The driver of this correction is Corn. Beans, and Canola should outperform for both Technical and Fundamental reasons. Wheat remains an outlier because stocks and acreage are simply not tight.
It was Corn that showed the Key Reversal on Monday that lead to the follow through yesterday. Beans were close but held and Canola barely budged.
Corn planting in the US has started already (it’s only mid-March) and the weather is perfect for all the intended acres – or more – to go in, as 96.5 million acres is starting to be bandied around the trading floor.

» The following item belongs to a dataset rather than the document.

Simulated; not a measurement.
{"material": "amorphous SiO₂/largely crystalline HfO₂ with an oxide layer of 50% Nb and 50% Tl", "family": "dipole layers between amorphous silica and largely crystalline hafnia", "design": {"dopant": "Nb", "codopant": "Tl", "share": 50}, "added_cations_1e14_per_cm2": {"Nb": 3.63, "Tl": 3.63}, "method": "Learned potentials made this structure. NEP89 quenched the two films, and PET-MAD relaxed them, and then, with every mass set to 25 u, melted the middle of the stack at 5000 K, held it at 3200 K for 4.5 ps, cooled it to 1400 K in 9 ps and then to 100 K, and relaxed it. r²SCAN at 500 eV (PAW, Γ point, dipole correction) then relaxed it for up to 12 steps, towards 0.12 eV/Å. Atoms tagged 0 stayed where the potentials put them, and those tagged 2 moved as one body. The undoped stacks' and crystalline oxides' values were calculated beforehand in the DFT code, with the same PAW files. A threshold shift is the vacuum step of a blank, which is the same stack with a layer of HfO₂, less this stack's.", "check_against_measurements": "This method missed its check: for six elements, differences between mean shifts were 0.32 V off, where 0.25 was allowed and predicting no change gives 0.44. That supports a large change's direction, and not its size. The other quantities are unchecked. No measured shift was compared for Nb. No measured shift was compared for Tl.", "limits": "There is no silicon channel, gate metal or fixed charge, and the layer was put at the interface by hand. The potentials have no explicit long-range electrostatics. PET-MAD's energies favour large dipoles more than r²SCAN's do, so it probably exaggerates differences between layers. The slab's free faces can set its gap. The melt's height is fixed by an assumed volume for each oxide, which the added thickness mostly repeats.", "note": "This is one small glass. Its step scatters from glass to glass by 0.6 to 1.2 V, depending on the layer, so only the mean of many is a prediction. A state's shares are as the DFT code divides it among the atoms, and another division would give other shares.", "zero_of_the_shifts": "The blank only adds HfO₂ to HfO₂, which should shift nothing, yet its vacuum step lies 0.26 ± 0.05 V from that of the stack with no layer, for an unknown cause. So the zero of these shifts is unsure by about that much, and those from the blank were mostly more negative than the measured ones.", "threshold_shift_of_all_cells_V": {"mean": -0.577, "standard_error": 0.077, "cells": 125, "mean_from_the_stack_with_no_layer": -0.313}, "r2SCAN": {"vacuum_step_hafnia_less_silica_eV": -1.887, "slab_gap_eV": 3.614, "highest_filled_state_shares": {"O": 0.63, "Si": 0.0, "Hf": 0.02, "Tl": 0.31, "Nb": 0.04}, "lowest_empty_state_shares": {"O": 0.34, "Si": 0.0, "Hf": 0.08, "Tl": 0.01, "Nb": 0.57}, "threshold_shift_V": 0.716, "largest_force_left_eV_per_angstrom": 0.29, "dopants": {"Nb": {"effective_coordination_number": 4.15, "oxygen_bond_angstrom": 1.889, "share_of_its_oxygens_on_Si": 0.07, "share_of_its_oxygens_on_Hf": 0.53}, "Tl": {"effective_coordination_number": 3.8, "oxygen_bond_angstrom": 2.713, "share_of_its_oxygens_on_Si": 0.08, "share_of_its_oxygens_on_Hf": 0.5}}, "Si_O_Si_bridges": 48, "oxygens_on_one_Si": 1, "O_O_bonds": 0}, "structure_from_the_learned_potentials": {"cell_angstrom": [10.5, 10.5, 29.0], "elements": "O O O O O Si Si O O O O O O O Si O O Si O O O Si Si Si Si O O Si O O O Si O Si O O O O O O O Si O O O Si O Si O O Si Si O O Si O Si O O Si Si O O O Si O Si O O Si O Si Hf Hf Hf Hf Hf O O O O Hf O O Hf O Hf Hf Hf O O O O Hf O Hf O O O O O O O O O O O O O O O Hf Hf O Hf O Hf O O O Hf O Hf O O O O Hf O Hf O Hf Hf Hf O O O O O O O O O Hf Tl O Tl O O Nb O O Nb Tl O O O O Nb O Nb O Tl O", "tags": "11101111001111100001111010001011000001101101100001000001001011000110000121212121212221212211122211122221221121121221221211112211111121221221221111111111111111111111", "positions_angstrom": [[3.747, 6.455, 13.334], [4.656, 7.174, 11.099], [2.128, 4.491, 9.759], [6.349, 4.383, 5.508], [7.055, 8.935, 9.113], [3.11, 7.181, 11.73], [1.711, 4.493, 11.322], [2.39, 7.542, 10.192], [3.03, 7.819, 5.86], [0.044, 4.913, 8.238], [10.307, 0.294, 9.699], [7.951, 3.454, 11.842], [8.563, 9.844, 11.403], [6.116, 5.086, 11.276], [2.394, 10.057, 11.747], [4.617, 9.996, 6.028], [5.6, 1.878, 5.514], [1.66, 4.864, 8.294], [2.139, 3.711, 7.262], [1.968, 5.945, 11.916], [7.354, 7.464, 11.212], [6.447, 3.516, 11.219], [2.467, 8.777, 9.182], [7.954, 4.515, 5.772], [6.055, 6.567, 10.655], [3.749, 8.804, 8.209], [10.024, 2.492, 7.193], [2.183, 3.877, 5.641], [6.455, 2.914, 9.711], [4.959, 3.397, 7.587], [0.786, 10.18, 12.096], [9.409, 3.118, 11.199], [3.728, 3.622, 5.211], [8.817, 10.15, 5.908], [9.662, 0.844, 5.176], [1.021, 2.878, 5.046], [1.15, 9.013, 8.206], [5.296, 2.694, 12.042], [6.301, 6.478, 9.046], [2.187, 6.271, 7.699], [0.13, 4.119, 11.577], [3.814, 2.229, 11.483], [5.723, 0.973, 7.986], [9.499, 8.34, 9.588], [2.569, 10.088, 10.139], [6.803, 7.678, 8.059], [1.872, 5.429, 5.233], [10.202, 9.527, 8.69], [5.679, 7.827, 6.89], [3.295, 0.855, 12.195], [5.149, 3.364, 5.959], [10.038, 2.383, 5.566], [9.385, 9.998, 7.409], [8.171, 4.303, 7.387], [5.798, 0.552, 6.404], [4.026, 2.112, 9.848], [9.48, 3.697, 8.135], [8.848, 3.365, 5.026], [9.732, 1.679, 11.843], [4.233, 8.568, 6.695], [8.095, 8.655, 10.366], [9.223, 3.104, 9.601], [7.244, 10.468, 6.025], [8.555, 5.945, 5.255], [9.135, 7.288, 5.975], [2.704, 3.345, 11.914], [5.254, 2.324, 8.779], [8.223, 7.359, 7.334], [0.26, 7.228, 6.152], [1.817, 6.752, 6.188], [8.934, 8.699, 5.173], [9.984, 0.197, 11.282], [1.003, 1.423, 23.538], [5.093, 4.897, 19.841], [3.598, 3.173, 22.453], [2.531, 6.716, 18.507], [8.846, 6.673, 22.43], [3.749, 3.19, 20.334], [2.481, 4.922, 22.158], [6.902, 8.809, 19.182], [7.726, 4.924, 22.145], [2.327, 3.121, 18.365], [4.969, 3.177, 23.927], [7.411, 10.167, 23.963], [6.263, 1.421, 23.549], [9.526, 10.17, 20.121], [3.599, 6.675, 22.45], [7.71, 3.102, 18.507], [8.844, 10.173, 22.429], [2.155, 3.17, 23.974], [9.948, 6.545, 16.178], [1.128, 6.567, 20.121], [4.371, 7.922, 18.067], [6.263, 4.923, 23.547], [10.213, 3.172, 23.905], [1.007, 4.92, 23.54], [1.63, 1.229, 18.828], [3.77, 4.834, 18.22], [1.076, 3.374, 19.963], [5.008, 1.429, 21.968], [5.008, 8.423, 21.966], [7.412, 6.673, 23.961], [2.154, 6.673, 23.967], [4.229, 10.187, 20.218], [7.727, 8.422, 22.142], [10.255, 1.426, 21.948], [6.283, 3.231, 19.973], [9.082, 6.697, 20.284], [10.256, 8.427, 21.95], [8.924, 4.886, 18.339], [6.706, 1.032, 18.917], [6.265, 8.42, 23.545], [7.722, 6.634, 18.639], [7.411, 3.174, 23.963], [1.007, 8.424, 23.538], [6.308, 6.553, 20.081], [3.596, 10.176, 22.45], [4.967, 10.176, 23.922], [5.293, 5.656, 15.588], [2.152, 10.173, 23.971], [0.02, 8.255, 19.796], [1.584, 8.488, 18.579], [4.961, 1.575, 19.752], [9.191, 1.601, 18.26], [10.214, 6.674, 23.904], [4.967, 6.674, 23.926], [9.071, 3.187, 20.312], [5.141, 8.357, 19.896], [8.198, 9.986, 16.503], [5.148, 3.843, 16.746], [4.21, 2.279, 17.922], [10.373, 4.968, 19.818], [8.844, 3.174, 22.43], [10.476, 1.605, 19.83], [2.48, 1.425, 22.155], [10.256, 4.921, 21.952], [8.568, 8.311, 14.333], [2.482, 8.426, 22.157], [5.006, 4.928, 21.967], [3.764, 6.678, 20.249], [10.211, 10.179, 23.904], [7.727, 1.422, 22.152], [1.361, 5.1, 14.716], [8.139, 10.228, 18.427], [10.138, 1.419, 15.245], [1.192, 3.096, 16.73], [2.518, 10.124, 16.806], [3.786, 3.749, 15.247], [3.041, 6.709, 16.309], [9.346, 8.41, 15.976], [9.235, 8.233, 18.225], [1.145, 5.198, 18.073], [5.249, 7.4, 16.371], [8.542, 5.946, 13.568], [9.316, 3.873, 15.518], [6.362, 4.973, 18.135], [7.079, 7.358, 16.848], [5.147, 8.693, 15.202], [0.192, 4.751, 16.19], [0.358, 9.338, 15.792], [3.227, 5.518, 14.809], [2.881, 8.676, 12.429], [6.86, 10.222, 14.128], [6.783, 2.805, 16.763]]}, "structure_after_r2SCAN": {"cell_angstrom": [10.5, 10.5, 29.0], "elements": "O O O O O Si Si O O O O O O O Si O O Si O O O Si Si Si Si O O Si O O O Si O Si O O O O O O O Si O O O Si O Si O O Si Si O O Si O Si O O Si Si O O O Si O Si O O Si O Si Hf Hf Hf Hf Hf O O O O Hf O O Hf O Hf Hf Hf O O O O Hf O Hf O O O O O O O O O O O O O O O Hf Hf O Hf O Hf O O O Hf O Hf O O O O Hf O Hf O Hf Hf Hf O O O O O O O O O Hf Tl O Tl O O Nb O O Nb Tl O O O O Nb O Nb O Tl O", "tags": "11101111001111100001111010001011000001101101100001000001001011000110000121212121212221212211122211122221221121121221221211112211111121221221221111111111111111111111", "positions_angstrom": [[4.016, 6.755, 13.311], [4.68, 7.267, 10.976], [2.148, 4.535, 9.765], [6.349, 4.383, 5.508], [7.042, 8.947, 9.1], [3.183, 7.262, 11.701], [1.796, 4.533, 11.34], [2.354, 7.58, 10.212], [3.03, 7.819, 5.86], [0.044, 4.913, 8.238], [10.296, 0.305, 9.689], [7.99, 3.573, 11.834], [8.544, 9.884, 11.378], [6.058, 5.111, 11.263], [2.396, 10.115, 11.72], [4.617, 9.996, 6.028], [5.6, 1.878, 5.514], [1.66, 4.864, 8.294], [2.139, 3.711, 7.262], [2.172, 5.942, 11.983], [7.366, 7.484, 11.196], [6.48, 3.562, 11.207], [2.466, 8.8, 9.18], [7.954, 4.515, 5.772], [6.07, 6.587, 10.631], [3.749, 8.804, 8.209], [10.024, 2.492, 7.193], [2.183, 3.877, 5.641], [6.49, 2.936, 9.705], [4.959, 3.397, 7.587], [0.791, 10.228, 12.063], [9.453, 3.197, 11.213], [3.728, 3.622, 5.211], [8.817, 10.15, 5.908], [9.662, 0.844, 5.176], [1.021, 2.878, 5.046], [1.15, 9.013, 8.206], [5.358, 2.695, 12.039], [6.348, 6.461, 9.034], [2.187, 6.271, 7.699], [0.207, 4.162, 11.609], [3.867, 2.248, 11.475], [5.723, 0.973, 7.986], [9.494, 8.348, 9.59], [2.577, 10.127, 10.113], [6.803, 7.678, 8.059], [1.872, 5.429, 5.233], [10.202, 9.527, 8.69], [5.679, 7.827, 6.89], [3.324, 0.885, 12.178], [5.149, 3.364, 5.959], [10.038, 2.383, 5.566], [9.385, 9.998, 7.409], [8.171, 4.303, 7.387], [5.798, 0.552, 6.404], [4.062, 2.128, 9.848], [9.48, 3.697, 8.135], [8.848, 3.365, 5.026], [9.721, 1.728, 11.83], [4.233, 8.568, 6.695], [8.089, 8.684, 10.348], [9.259, 3.138, 9.619], [7.244, 10.468, 6.025], [8.555, 5.945, 5.255], [9.135, 7.288, 5.975], [2.76, 3.356, 11.909], [5.284, 2.336, 8.778], [8.223, 7.359, 7.334], [0.26, 7.228, 6.152], [1.817, 6.752, 6.188], [8.934, 8.699, 5.173], [9.975, 0.238, 11.274], [1.846, 2.628, 23.531], [5.909, 6.088, 19.87], [4.441, 4.378, 22.446], [3.31, 7.919, 18.534], [9.689, 7.878, 22.423], [4.577, 4.408, 20.363], [3.324, 6.127, 22.15], [7.681, 9.977, 19.147], [8.57, 6.129, 22.138], [3.034, 4.329, 18.133], [5.812, 4.382, 23.92], [8.254, 11.373, 23.956], [7.106, 2.627, 23.542], [10.328, 11.366, 20.127], [4.442, 7.88, 22.443], [8.472, 4.218, 18.544], [9.687, 11.378, 22.422], [2.998, 4.376, 23.967], [10.32, 7.71, 16.268], [1.921, 7.779, 20.13], [5.123, 9.142, 18.046], [7.106, 6.128, 23.54], [11.056, 4.378, 23.898], [1.85, 6.126, 23.533], [2.41, 2.443, 18.712], [4.608, 6.066, 18.271], [1.921, 4.562, 19.864], [5.851, 2.634, 21.961], [5.852, 9.628, 21.959], [8.255, 7.878, 23.954], [2.997, 7.879, 23.96], [5.009, 11.382, 20.234], [8.57, 9.628, 22.135], [11.098, 2.632, 21.941], [7.083, 4.406, 20.015], [9.875, 7.862, 20.225], [11.099, 9.632, 21.943], [9.805, 5.982, 18.24], [7.491, 2.212, 18.966], [7.108, 9.626, 23.538], [8.478, 7.862, 18.588], [8.254, 4.379, 23.956], [1.85, 9.629, 23.53], [7.107, 7.767, 20.049], [4.439, 11.381, 22.442], [5.81, 11.381, 23.914], [5.881, 6.68, 15.552], [2.996, 11.379, 23.964], [0.781, 9.455, 19.769], [2.333, 9.685, 18.557], [5.72, 2.778, 19.766], [9.964, 2.745, 18.267], [11.057, 7.879, 23.897], [5.81, 7.88, 23.919], [9.907, 4.391, 20.297], [5.913, 9.56, 19.868], [8.878, 11.182, 16.484], [5.904, 5.022, 16.838], [4.985, 3.459, 17.971], [11.224, 6.153, 19.794], [9.688, 4.379, 22.423], [11.3, 2.804, 19.793], [3.323, 2.631, 22.148], [11.099, 6.127, 21.945], [9.103, 9.442, 14.292], [3.326, 9.632, 22.15], [5.849, 6.133, 21.96], [4.577, 7.894, 20.263], [11.054, 11.384, 23.896], [8.57, 2.628, 22.145], [1.793, 6.334, 15.009], [8.918, 11.41, 18.421], [10.701, 2.586, 15.206], [1.45, 4.25, 16.859], [3.167, 11.237, 16.683], [4.023, 4.818, 15.908], [3.742, 7.951, 16.337], [9.951, 9.588, 15.896], [9.987, 9.469, 18.197], [1.991, 6.405, 18.046], [5.833, 8.498, 16.295], [8.477, 6.984, 13.843], [9.741, 5.055, 15.389], [7.208, 6.11, 18.171], [7.657, 8.511, 16.843], [5.771, 9.702, 15.039], [0.454, 5.873, 16.372], [1.014, 10.418, 15.636], [3.621, 6.488, 15.042], [2.891, 8.743, 12.404], [7.453, 11.386, 14.122], [7.522, 3.942, 16.813]]}, "run_times": ["melt and quench of 2 cells with the learned potential PET-MAD, 64 runs (164 atoms): 2,164 to 11,485 s each on 4 vCPUs (AMD EPYC, Intel Xeon).", "r²SCAN relaxation, 126 runs (164 atoms): 118 to 1,470 s each on 16 vCPUs (AMD EPYC, Intel Xeon).", "HSE06 single point, 4 runs (164 atoms): 446 to 1,003 s each on 16 vCPUs (AMD EPYC, Intel Xeon)."]}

This is Bullish Beans, as many of those acres will come at Bean’s expense as the last seeded acres of Corn typically switch to Beans with its shorter growing season. This will be the first year in a while where that may not need to happen.
Furthermore, a Bullish wildcard for Beans is Canola. While 60 million acres of Canola isn’t 250 of Soybeans, it is significant and when you talk in terms of an “Oil Acre”, 250 million is only 40 million acres of Oil, 60 million Canola acres is 20 million acres of Oil. In an Oil driven market, Canola is certainly a player, though we can’t ignore Palm either.
But right now Canada’s 20 million acres are drying out and 20 million in Europe have seen frost in the East and now an emerging drought in the West. Oilseed Demand is not slowing but Production this year certainly is. China’s Bean demand is up 6% year over year but Global production is down 8%. Good weather in the US may steal another 1% off that by keeping it in Corn acres. It will take price spread to keep those acres.
Much of this Bullish scenario for Beans and Canola is already in the price as we were just $13.40 For Canola, but a deep correction pulls it back out and is why I believe it will only be mild and will prove healthy for the Oils.
Any correction is concerning because a test of a trend-line always has the potential to break it and completely change the situation. Furthermore, Corn may do so much damage to itself that the Oils break key levels of their own but supplies should be too tight for that with so much critical weather in front of us.
The Fundamentals for the Oil Grains are positive and this correction should prove healthy. There’s an off-chance that it’s already over.